In the wake of his 1660 restoration, Charles II’s government demanded that Puritan-led colonies change their voting practices, baptismal policies, and laws. For many New Englanders, these innovations were tantamount to an all-out challenge to their founding principles: self-government, religious accountability, accessible courts. Would they agree to Charles II’s demands? Watch this illuminating and original presentation by Adrian Chastain Weimer to understand the deep roots of a constitutional culture long before the American Revolution.
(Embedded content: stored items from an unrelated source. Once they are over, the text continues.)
Relaxed structures: Ta3Mo5

One point defect at a time was put into Ta3Mo5: Mo vacancy (next to 8 Mo); Ta-on-Mo antisite (next to 8 Mo). The perfect cell has 32 atoms. Its lattice was held, and the atoms relaxed.

A neutral Mo vacancy (next to 8 Mo) in Ta3Mo5 (Im-3m), 32-atom cell, relaxed in r2SCAN:
{"group": "Fm-3m", "cell": {"a": 12.802}, "sites": [["Mo", "4b", 0, 0, 0.5], ["Mo", "8c", 0.25, 0.25, 0.25], ["Mo", "32f", 0.1245, 0.1245, 0.1245], ["Mo", "32f", 0.1253, 0.1253, 0.3747], ["Ta", "24d", 0, 0.25, 0.25], ["Ta", "24e", 0, 0, 0.2499]]}

A neutral Mo vacancy (next to 8 Mo) in Ta3Mo5 (Im-3m), 32-atom cell, relaxed in PBEsol:
{"group": "Fm-3m", "cell": {"a": 12.722}, "sites": [["Mo", "4b", 0, 0, 0.5], ["Mo", "8c", 0.25, 0.25, 0.25], ["Mo", "32f", 0.1245, 0.1245, 0.1245], ["Mo", "32f", 0.1252, 0.1252, 0.3748], ["Ta", "24d", 0, 0.25, 0.25], ["Ta", "24e", 0, 0, 0.2496]]}

A neutral Mo vacancy (next to 8 Mo) in Ta3Mo5 (Im-3m), 32-atom cell, relaxed in r2SCAN+SOC:
{"group": "Fm-3m", "cell": {"a": 12.802}, "sites": [["Mo", "4b", 0, 0, 0.5], ["Mo", "8c", 0.25, 0.25, 0.25], ["Mo", "32f", 0.1245, 0.1245, 0.1245], ["Mo", "32f", 0.1253, 0.1253, 0.3747], ["Ta", "24d", 0, 0.25, 0.25], ["Ta", "24e", 0, 0, 0.2499]]}

A neutral Ta-on-Mo antisite (next to 8 Mo) in Ta3Mo5 (Im-3m), 32-atom cell, relaxed in r2SCAN:
{"group": "Fm-3m", "cell": {"a": 12.802}, "sites": [["Mo", "4b", 0, 0, 0.5], ["Mo", "8c", 0.25, 0.25, 0.25], ["Mo", "32f", 0.1246, 0.1246, 0.3754], ["Mo", "32f", 0.1261, 0.1261, 0.1261], ["Ta", "4a", 0, 0, 0], ["Ta", "24d", 0, 0.25, 0.25], ["Ta", "24e", 0, 0, 0.2497]]}

A neutral Ta-on-Mo antisite (next to 8 Mo) in Ta3Mo5 (Im-3m), 32-atom cell, relaxed in PBEsol:
{"group": "Fm-3m", "cell": {"a": 12.722}, "sites": [["Mo", "4b", 0, 0, 0.5], ["Mo", "8c", 0.25, 0.25, 0.25], ["Mo", "32f", 0.1247, 0.1247, 0.3753], ["Mo", "32f", 0.126, 0.126, 0.126], ["Ta", "4a", 0, 0, 0], ["Ta", "24d", 0, 0.25, 0.25], ["Ta", "24e", 0, 0, 0.2499]]}

A neutral Ta-on-Mo antisite (next to 8 Mo) in Ta3Mo5 (Im-3m), 32-atom cell, relaxed in r2SCAN+SOC:
{"group": "Fm-3m", "cell": {"a": 12.802}, "sites": [["Mo", "4b", 0, 0, 0.5], ["Mo", "8c", 0.25, 0.25, 0.25], ["Mo", "32f", 0.1246, 0.1246, 0.3754], ["Mo", "32f", 0.1261, 0.1261, 0.1261], ["Ta", "4a", 0, 0, 0], ["Ta", "24d", 0, 0.25, 0.25], ["Ta", "24e", 0, 0, 0.2496]]}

(Above) Lori Stokes introduces Adrian Chastain Weimer, professor of history at Providence College. She is the author most recently of A Constitutional Culture: New England and the Struggle against Arbitrary Rule in the Restoration Empire, which centers on grassroots political mobilizing in the 1660s, when Puritan colonists creatively organized to protect local institutions from the demands of the newly restored Stuart monarchy. She begins with the story of Hannah Waterhouse.

To enforce his demands for greater fealty, the king sent four royal commissioners on warships, ostensibly headed for New Netherland but easily redirected toward Boston. In the face of this threat to local rule, colonists had to decide whether they would submit to the royal commissioners’ authority, which they viewed as arbitrary because it was not accountable to the people, or whether they would take action to defy the crown. (Above, right) a potrait of Hugh Peters.

Those resisting the crown included not just freemen (that is, voters) but also people often seen as excluded or marginalized, such as non-freemen, indentured servants, and women. Together they crafted a potent regional constitutional culture in defiance of Charles II that was characterized by a skepticism of metropolitan ambition, a defense of civil and religious liberties, and a conviction that their self-government was divinely sanctioned. They expressed this constitutional culture through a set of well-rehearsed practices – including fast days, debates, committee work, and petitions. Equipped with a ready vocabulary for criticizing arbitrary rule, with a providentially informed capacity for risk-taking, and with a set of intellectual frameworks for divided sovereignty, the constitutional culture that New Englanders forged would not easily succumb to an imperial authority intent on consolidating its power.